The dollar index, which measures its strength against a basket of six currencies, was last trading at 98.36, nudging up 0.04% after snapping a four-day winning streak on Monday.
“The market isn’t really concerned about what’s happening in the geopolitical front, at least in the near term,” said Rodrigo Catril, currency strategist at National Australia Bank in Sydney.
That environment “lessens the appeal for safe havens and we’ve seen the US dollar on the backfoot,” he added.
Financial markets were volatile after the weekend’s dramatic ouster of Venezuelan President Nicolas Maduro, which sparked volatility in commodity markets. Maduro pleaded not guilty to narcotics charges in a Manhattan federal court on Monday.
The Australian dollar, which is sensitive to commodity prices, was last down 0.1% at US$0.6713, edging back from the top of the trading channel it has sat in for the past two weeks after copper prices hit a record high. The New Zealand dollar was last off 0.1% at US$0.5784.
Against the yen, the dollar was last up 0.2% at 156.72 yen.
The dollar was pressured on Monday by dovish comments from Minneapolis Federal Reserve president Neel Kashkari, a voter on the central bank’s rate-setting committee this year, who told CNBC he sees a risk that the jobless rate could ‘pop’ higher.
Expectations of policy easing edged up after his remarks, though Fed funds futures are still pricing an implied 82.8% probability that interest rates will remain on hold at the US central bank’s next meeting on Jan 27-28, compared to an 83.4% chance on Friday, according to the CME Group’s FedWatch tool.
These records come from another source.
These calculated values have been blurred a little, so none is exact.

Here the complex binding energy (Li_Al⁻¹ + Li_Al⁻¹ ⇌ (Li_Al-Li_Al)⁻², positive means attraction) for Li on Al's site next to Li on Al's site in wurtzite AlN (P63mc) (remark: Li_Al–Li_Al can rearrange into a lower defect) is given by approximate r2SCAN as about 0.02 eV.
For the C_B-C_N associate in h-BN, we find the approximate HSE06 complex binding energy (C_B⁺¹ + C_N⁰ ⇌ (C_B-C_N)⁺¹, positive means attraction) to be about 1.2 eV.
For reference, the approximate HSE06 complex binding energy (Fermi level at the conduction band minimum, positive means attraction) for the S_O-Li_i associate in m-HfO2 (remark: some electrons of S_O–Li_i(-1) may be the host's own; some electrons of Li_i(-1) may be the host's own; a level of S_O–Li_i may be missing) is 0.3 eV.
In the approximate r2SCAN description of the Mn_Ga-V_Ga associate in alpha-GaN, the complex binding energy (Mn_Ga⁰ + V_Ga⁻¹ ⇌ (Mn_Ga-V_Ga)⁻¹, positive means attraction) is 1.9 eV.
As for the Al_Hf-V_O associate in o-HfO2 (#29), the complex binding energy (Al_Hf⁻¹ + V_O⁰ ⇌ (Al_Hf-V_O)⁻¹, positive means attraction) with approximate PBE0 comes out at 0.6 eV.
According to approximate PBE0, the complex binding energy (Ga_Al⁰ + Ga_Al⁰ ⇌ (Ga_Al-Ga_Al)⁰, positive means attraction) for the Ga_Al-Ga_Al associate in 2H-AlN equals 0.01 eV.
For the F_O-La_Al associate in α-Al2O3, the complex binding energy (F_O⁺¹ + La_Al⁰ ⇌ (F_O-La_Al)⁺¹, positive means attraction) at the approximate r2SCAN level of theory is about 0.6 eV.
Question: For the Ti_Hf-V_Si associate in hafnon (HfSiO4) (remark: the host may rearrange around Ti_Hf–v_Si(-5); Ti_Hf–v_Si(-5) may not be converged; Ti_Hf–v_Si can rearrange into a lower defect; v_Si(-4) may not be converged; v_Si can rearrange into a lower defect), what is the complex binding energy (Ti_Hf⁻¹ + V_Si⁻⁴ ⇌ (Ti_Hf-V_Si)⁻⁵, positive means attraction) in approximate HSE06? Answer: about -0.4 eV.
Evaluating the complex binding energy (Fermi level in the middle of the gap, positive means attraction) for the N_Ge-Sn_Ge associate in diamond-cubic Ge (#227) with approximate HSE06 gives about 0.43 eV.
The approximate HSE06 prediction for the complex binding energy (Fermi level at the host's own trapped hole's level, positive means attraction) of the C_O-Mg_Hf associate in polar orthorhombic HfO2 (#29) (remark: the host may rearrange around C_O(+6); C_O(+6) may not be converged; the host may rearrange around Mg_Hf(+1)) is about 1.11 eV.
For the Mg_Zr-Si_Zr associate in baddeleyite (ZrO2) (remark: some electrons of Mg_Zr–Si_Zr(-3) may be the host's own; some electrons of Si_Zr(-2) may be the host's own), approximate HSE06 gives the complex binding energy (Fermi level at the conduction band minimum, positive means attraction) as about 0.4 eV.
For the F_O-La_Hf associate in hafnon (HfSiO4) (remark: the host may rearrange around F_O–La_Hf(-2); the host may rearrange around F_O(-1)), the complex binding energy (F_O⁻¹ + La_Hf⁻¹ ⇌ (F_O-La_Hf)⁻², positive means attraction) at the approximate PBE0 level of theory is -0.23 eV.
The approximate HSE06 data give the complex binding energy (B_C⁻¹ + vanadium_Si⁻¹ ⇌ (B_C-vanadium_Si)⁻², positive means attraction) for substitutional B on the C site paired with substitutional vanadium on the Si site in 4H-SiC (#186) as about -1.3 eV.
Estimated by a model fitted to DFT

Within ML-predicted r2SCAN+rVV10, PdCoO2 (01−12) covered by Pb (111) (remark: this method has passed no lab check, and failed one on pairs that react) is found to have an ideal work of separation of 1.24 J/m². Within ML-predicted r2SCAN+rVV10, an Au (110) (Fm-3m)/BiF3 (101) (Pnma) junction (remark: this method failed a lab check: work of separation) is found to have an ideal work of separation of 0.49 J/m². a LuIr2 (100) (Fd-3m)/CuS2 (100) (Pa-3) junction was studied in ML-predicted r2SCAN+rVV10, where its ideal work of separation equals 3.38 J/m². Within ML-predicted r2SCAN+rVV10, a CuAu3 (111) (Pm-3m)/NbN (10-11) (P-6m2) junction is found to have an ideal work of separation of 3.33 J/m².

Approximate values: calculated results with some random noise added.

In the case of interstitial He diffusion in SnO2 (P42/mnm, rutile, q=0), the migration energy along [0 0 1] from approximate HSE06 is 0.2 eV.
For interstitial As diffusion in YOF (R-3m, rhombohedral, q=-1) (remark: The lowest form's or the saddle's largest moves, in the smaller cell and then in HSE06, add up to over 0.8 Å, so HSE06's value is less sure), the migration energy (E_m) for three-dimensional transport at the approximate HSE06 level of theory is 1.36 eV.
The energy of segregation from the bulk obtained with approximate HSE06 + spin-orbit coupling for Sn for Si in plane 1 (site 2, with 1 Ti and 4 Si as neighbours) at a contact of amorphous Ti0.50Si0.50 on Si, wide sample 9 is -0.3 eV.
According to approximate r²SCAN, the unrelaxed W_ad for crystalline Mo3VC4 on amorphous Al2O3 (remark: a learned potential made the glass) equals about 0.6 J/m2.
Entry for the AlAs–In0.25Al0.75As0.3125P0.6875 heterointerface, coherently strained to (110)-oriented GaAs: approximate HSE06 + spin-orbit coupling conduction band offset ΔE_c (positive if lower in AlAs) = about 0.07 eV.
The approximate HSE06 prediction for the total energy with the impurity replacing Si in the first atomic layer of Si minus that with it at the main interface site of Se substituting for Ge or Si at the Ge/Si(001) heterointerface (1.69 x 10^14 cm^-2) is 0.0 eV.
The entry for Te in place of N at the interface of Al0.25Ga0.75N on GaN(0001) (2.85×10¹⁴ per cm²) records the approximate HSE06 energy for N-site substitution in the Al0.25Ga0.75N interior with respect to the main interfacial site as about 0.2 eV.
Modelling the P-1 HfZrO4 (101) [baddeleyite (-101)]/Pnna BiTaO4 (110) interface with approximate r2SCAN+rVV10 with HSE06 band edges, one finds that the valence band offset ΔE_v (positive if lower in BiTaO4) is -0.1 eV.
Turning to the N_O–Mg_Hf pair in monoclinic HfO2 (P21/c), the approximate HSE06 E_b for neutral defects (positive = bound) amounts to 2.55 eV.
With exchange and correlation described by approximate HSE06, the valence band offset ΔE_v (positive if lower in GaAs) for the Al0.5Ga0.5As/GaAs(001) heterojunction is -0.35 eV.
The predicted trap depth E_c − E_t (2+/+) for interstitial H next to interstitial O in monoclinic ZrO2 (P21/c), using approximate HSE06, is about 4.62 eV.
The value we adopt for the approximate r²SCAN substitutional impurity energy in the bulk of the silicon, referenced to the principal interfacial site of Ga in place of Ge or Si at the interface of Si0.5Ge0.5 on Si(110) (1.19×10¹⁴ per cm²) (remark: the alloy is an ordered stand-in) is about 0.3 eV.
The unrelaxed W_ad obtained with approximate r²SCAN for AlHf on amorphous SiO2 (remark: a learned potential made the glass) is 1.6 J/m2.
For the Ga_Al–C_O pair in α-Al2O3, the approximate HSE06 E_b for neutral defects (positive = bound) is 0.03 eV.
For reference, the approximate HSE06 E_b for neutral defects (positive = bound) for the Sr_Zr–Ga_Zr pair in baddeleyite (ZrO2) (remark: the host may rearrange around Ga_Zr–Sr_Zr(0); the host may rearrange around Sr_Zr(0)) is about 1.03 eV.
Surrogate-model predictions

compound & system & method & remark & result \\
\hline
α-Al2O3 & Si on Al's site next to interstitial K & ML-HSE06 & shallow levels aren't counted & thermodynamic 0/-2 level above the valence band 7.27 eV \\
monoclinic HfO2 & complex of substitutional S on the O site and an extra Co atom between lattice sites at nearest-neighbour separation & ML-estimated HSE06 & shallow levels aren't counted & thermodynamic charge transition level (+7/+6) from the valence band 0.73 eV \\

However they are worded, all statements below give machine-learned estimates of the named method's results, not calculations or measurements. Some random noise has been added.

With exchange and correlation described by ML-estimated r²SCAN, the impurity-modified work of separation for the Bi(0001)-on-Ti-terminated TiB2(0001) interface carrying 7.9 atoms of chlorine per square nanometre (remark: not checked against measurements) is 0.1 J m⁻².
Checked the ML-estimated HSE06 binding energy (positive if they attract) (between neutral defects) for Cd on Si's site next to interstitial S in diamond cubic Si (Fd-3m) and got about 1.49 eV.
ML-estimated r2SCAN+rVV10 predicts the interfacial work of separation (both surfaces relaxed, impurity retained by the one that binds it more strongly) for Ir(111)/PtCoO2(01-12) with a sheet density of 7.2e14 aluminum atoms per cm² between film and substrate (remark: this method has passed no lab check, and failed one on pairs that react) to be 3.02 J m⁻².
For the relaxed work of separation for NiAl(110) on ε-TaN-type TaN(11-20) with 2.9e14 fluorine atoms per square centimetre where the two meet (remark: not checked against measurements), the ML-estimated r²SCAN value is 0.59 J m⁻².
The relaxed interfacial work of separation that ML-estimated r²SCAN assigns to TiN(001) bonded to YTaO4(010) with magnesium at an areal density of 7.5 nm^-2 in between (remark: not checked against measurements) is 0.8 J m⁻².
In ML-estimated r2SCAN+rVV10, the relaxed work of separation (cost per unit area of detaching the film, with the impurity on the more favourable face) associated with Zr-terminated CaZrO3(010) covered first with 6.2 oxygen atoms per square nanometre and then with Ru(0001) (remark: this method failed a lab check: a work of adhesion's change between two substrates) is about 1.20 J m⁻².
Note that the ML-estimated HSE06 association energy (neutral pair from neutral constituents, > 0 is attractive) for Li on Ge's site next to interstitial Ni in zinc-blende SiGe (F-43m, an ordered alloy) is about 3.4 eV.
Evaluating the binding energy (positive if they attract) (between neutral defects) for the B<sub>Ge</sub>-Co<sub>Ge</sub> associate in Ge with ML-estimated HSE06 gives -0.02 eV.
With exchange and correlation described by ML-estimated HSE06, the E_bind (neutral pair from neutral constituents, energy released on pairing) for the Fe_Ge–Se_Ge center in α-germanium is 2.0 eV.
In ML-estimated HSE06, the binding energy E_b (neutral defects, energy released on pairing) associated with the Au_i-Sn_Ge complex in diamond-cubic Ge is 0.38 eV.
Applied to an Ag–Ti defect pair (Ag_i–Ti_Ga) in zinc-blende gallium(III) arsenide, ML-estimated HSE06 gives the binding energy (positive if they attract) (between neutral defects) as about 1.2 eV.

Calculated results with some random noise added

## bixbyite Y2O3, Cl_O bound to a nearest-neighbour O vacancy [+3]
approximate r2SCAN results
rate-limiting migration barrier (in all three dimensions): 2.25 eV

## ZnO (P63mc), mobile interstitial Br, q = -1, wurtzite
approximate r2SCAN results
hopping barrier for long-range diffusion (in all three dimensions): 0.45 eV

Throughout this document, values are a machine-learned model's estimates of what the named functional would produce, not calculations or measurements. Some random noise has been added.

ML-predicted DFT (r2SCAN) predicts the segregation energy (negative when the best interface site is more stable than a site inside the semiconductor) for aluminum at an interstitial site in the interfacial region of YGe/Ge (100) (remark: an idealized interface) to be -2.0 eV.
For one titanium atom in an interstitial position at an interface site in the Rh/Si (100) stack (remark: an idealized interface), the best-site segregation energy (interface minus semiconductor interior) expected from ML-predicted DFT (r2SCAN) is -2.8 eV.
The pairing energy (energy cost of separating the pair) for neutral pair from neutral constituents that ML-predicted hybrid DFT (HSE06) assigns to the (v_Y + Agᵢ) complex in C-type yttrium oxide is 7.1 eV.
We consider substitutional phosphorus at the interface of Si (110) with an overlayer of Lu (remark: an idealized interface), for which the ML-predicted DFT (r2SCAN) segregation energy (final minus initial energy as the dopant leaves the semiconductor interior for the best interface site) is -1.4 eV.
The value we adopt for the ML-predicted DFT (r2SCAN) interfacial work of separation (both surfaces relaxed, impurity retained by the one that binds it more strongly) of an interface holding 0.83 ML of magnesium between Nb (110) and Ta₂B (101) (CuAl2 type) (remark: not checked against measurements) is 2.24 J m-2.
If ML-predicted hybrid DFT (HSE06) is used for Re substituting for Sr complexed with W substituting for Sr (ReSr–WSr) in tetragonal O3SrTi, the resulting binding energy (positive if they attract) (between neutral defects) is about 0.8 eV.
The predicted segregation energy (negative when the best interface site is more stable than a site inside the semiconductor) for a substitutional aluminum atom sitting between the Au₂Ga film and the Si (110) surface (remark: an idealized interface), using ML-predicted DFT (r2SCAN), is about -0.96 eV.
Q: What is the ML-predicted DFT (r2SCAN) segregation energy (energy change on moving the dopant from inside the semiconductor to its most stable interface site) for the antimony-on-Si substitution at an interface site in the Os/SiGe (100) stack (remark: an idealized interface)? A: about -0.9 eV.
With the ML-predicted DFT (r2SCAN) functional, the bulk-to-interface segregation energy for the Be_Si substitutional defect at the junction of Os and Si (110) (remark: an idealized interface) works out to about -2.3 eV.
These calculated values have been blurred a little, so none is exact.

The entry for Zn migration by the interstitial mechanism in AlAs (F-43m, zinc-blende, charge +2) records the approximate HSE06 energy barrier for three-dimensional migration as 1.58 eV.
Next is vacancy-assisted diffusion of substitutional P on N sites in β-silicon nitride (charge state +1) (remark: At the highest saddle the closed shell isn't the lowest electronic state), where approximate r²SCAN puts the migration energy along [0 0 1] at 4.98 eV.
Our approximate r²SCAN estimate of the ΔE_m for migration in the (0 0 1) plane for Au migration by the interstitial mechanism in SiC (P63mc, 4H, charge +1) is about 1.33 eV.
Q: What is the approximate r²SCAN energy barrier for three-dimensional migration for Sb diffusing interstitially in bixbyite indium(III) oxide (charge state +3) (remark: In r2SCAN a form with the displaced host atom further from the guest, or the host further rearranged, lies up to 0.4 eV below the lowest compact form)? A: about 0.83 eV.
For the ΔE_m for migration in the (0 0 1) plane for Pd diffusing interstitially in ordered zinc-blende InGaAs2 (charge state 0), the approximate r²SCAN value is about 0.01 eV.

Surrogate-model predictions

[estimated r²SCAN+rVV10] I-42d AgGaTe2(110)/C2/m As2Te3(201): interfacial work of separation = 0.23 J/m2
Estimates only: a machine-learned model predicted what each named method would give, and no value below is a calculation or measurement. Some random noise has been added.

Checked the estimated HSE06 attachment energy (one extra neutral interstitial joining a neutral cluster, positive if bound) for an interstitial Ni atom attached to a cluster of four Ga substituted next to a vacancy in germanium and got 2.43 eV.
Density functional theory with estimated HSE06 puts the interstitial binding energy (relative to the existing neutral cluster and a distant neutral interstitial, positive if bound) for a vacant site bordered by four Ga in substitutional positions in Ge (Fd-3m) with the Au interstitial attached at about 4.46 eV.
With estimated HSE06, the attachment energy (one extra neutral interstitial joining a neutral cluster, positive if bound) for the complex formed when the Fe interstitial joins a vacancy with two Al on neighbouring lattice sites in silicon is 2.7 eV.
Within estimated HSE06, the binding energy (neutral pair relative to its separate neutral parts, positive if bound) for the nearest-neighbour pair of an interstitial C atom and Ga occupying one Ge site in SiGe, ordered as zinc blende (the real alloy is random) comes to 1.21 eV.
The entry for a cluster of three P substituted next to a vacancy in germanium records the estimated HSE06 total association energy (energy released when the vacancy and all dopants come together, all species neutral) as about 4.4 eV.
Note on the Zn2C2V complex in germanium: overall cluster binding energy (all species neutral, positive when more stable than the fully separated parts) with estimated HSE06 is 2.02 eV.
Q: What is the estimated HSE06 capture energy (drop in energy on adding one neutral interstitial to the neutral cluster) for the F_i defect bound to a dopant-vacancy complex of composition TeV in silicon? A: about 2.9 eV.
We consider silicon containing an interstitial F atom attached to a vacancy whose nearest neighbours include three Bi (remark: all defects neutral), for which the estimated HSE06 interstitial-to-cluster binding energy is 2.3 eV.
In estimated HSE06, the trapping energy (energy released when the neutral cluster binds one more neutral interstitial) associated with the complex formed when a single Co interstitial joins a vacancy with three N on neighbouring lattice sites in Si is 1.0 eV.
The defect-pair binding energy (all species neutral, positive for attraction) that estimated HSE06 assigns to the nearest-neighbour pair of a single vanadium interstitial and Re substituting for Si in SiGe, ordered as zinc blende (the real alloy is random) is about 2.0 eV.
The estimated HSE06 prediction for the defect-pair binding energy (all species neutral, positive for attraction) of SiGe (F-43m) containing a single Zn atom replacing Ge and the Na-on-Si substitution as nearest neighbours is 2.1 eV.
The estimated HSE06 prediction for the pair binding strength (energy by which the neutral pair lies below its separate neutral constituents) of the first-neighbour pair formed by one W atom in an interstitial position and Ti on a host lattice site in Si is about 1.6 eV.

The greenback felt further pressure as US manufacturing activity contracted more than expected in December, falling to a 14-month low.
“The modest decline in the ISM Manufacturing Index in December confirms that the sector was struggling for momentum around the turn of the year, but we doubt that this will be enough to prevent overall GDP from expanding at a solid pace in the coming quarters,” Capital Economics wrote in a research report.
Against the Chinese yuan trading offshore in Hong Kong, the dollar was last flat at 6.983 yuan.
The euro was 0.1% lower at US$1.1713, while the British pound weakened 0.1% to US$1.3533.
Bitcoin edged 0.2% lower to US$93,900.82, while ether slipped 0.4% to US$3,226.50.